**Task item**
List all the tags given to the blog post about making Who’s On First more accessible.

**Source document**
*** Block opens ***
Making Who’s On First more accessible This is a blog post by nvkelso that was published on May 31, 2023 and tagged shapefile, download, whosonfirst, wof and data

One of our founding principles when the Who’s On First gazetteer launched in 2015 was data portability – that our data should work in any database. By publishing our gazetteer in GeoJSON, CSV, and SQLite formats we allowed you to decide how you wanted to import the data into your software stack of choice.

However, in conversation with the mapping community we’ve heard that data portability should be paired with accessibility by a wider audience who are more familiar with accessing geographic data in the shapefile format widely used by GIS practitioners and supported by almost all GIS software packages.

Accessibility is actually one of the core tenants of the International Open Data Charter which pairs accessibility with usability in the same principle. Over time, the Who’s On First properties schema has grown more complicated both in breadth and depth – including nested GeoJSON properties that don’t play nice with other formats. While this richness in properties holds space for managing multiple viewpoints about a place, the many hundreds of properties can be daunting for a first time user.
*** Block closes ***
**Information shown**
*** Block opens ***
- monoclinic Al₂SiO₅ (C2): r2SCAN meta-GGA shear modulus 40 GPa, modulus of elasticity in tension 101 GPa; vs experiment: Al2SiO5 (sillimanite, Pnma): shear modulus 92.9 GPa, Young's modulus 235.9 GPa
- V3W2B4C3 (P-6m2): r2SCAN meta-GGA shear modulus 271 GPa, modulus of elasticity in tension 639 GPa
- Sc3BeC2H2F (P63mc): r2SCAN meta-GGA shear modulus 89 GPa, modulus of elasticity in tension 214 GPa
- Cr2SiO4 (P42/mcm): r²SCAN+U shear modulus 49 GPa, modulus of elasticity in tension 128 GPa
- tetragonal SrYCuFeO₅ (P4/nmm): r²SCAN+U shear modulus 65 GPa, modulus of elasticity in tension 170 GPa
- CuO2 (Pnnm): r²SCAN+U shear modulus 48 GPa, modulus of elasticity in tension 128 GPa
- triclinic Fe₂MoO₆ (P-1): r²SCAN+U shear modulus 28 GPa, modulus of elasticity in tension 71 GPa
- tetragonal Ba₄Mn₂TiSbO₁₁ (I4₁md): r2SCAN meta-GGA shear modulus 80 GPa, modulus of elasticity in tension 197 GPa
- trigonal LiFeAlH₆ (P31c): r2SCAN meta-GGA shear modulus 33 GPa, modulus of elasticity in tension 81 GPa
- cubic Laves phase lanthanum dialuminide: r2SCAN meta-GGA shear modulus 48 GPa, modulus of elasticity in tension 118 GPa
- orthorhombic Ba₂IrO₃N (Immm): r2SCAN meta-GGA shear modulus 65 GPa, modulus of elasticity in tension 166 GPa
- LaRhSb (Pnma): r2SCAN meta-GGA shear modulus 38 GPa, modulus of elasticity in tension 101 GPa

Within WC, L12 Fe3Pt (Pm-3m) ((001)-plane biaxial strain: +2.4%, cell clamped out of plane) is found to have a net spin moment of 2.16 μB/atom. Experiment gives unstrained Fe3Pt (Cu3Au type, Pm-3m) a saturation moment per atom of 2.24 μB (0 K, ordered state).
*** Block closes ***
**Response to the exercise**
The tags are shapefile, download, whosonfirst, wof and data.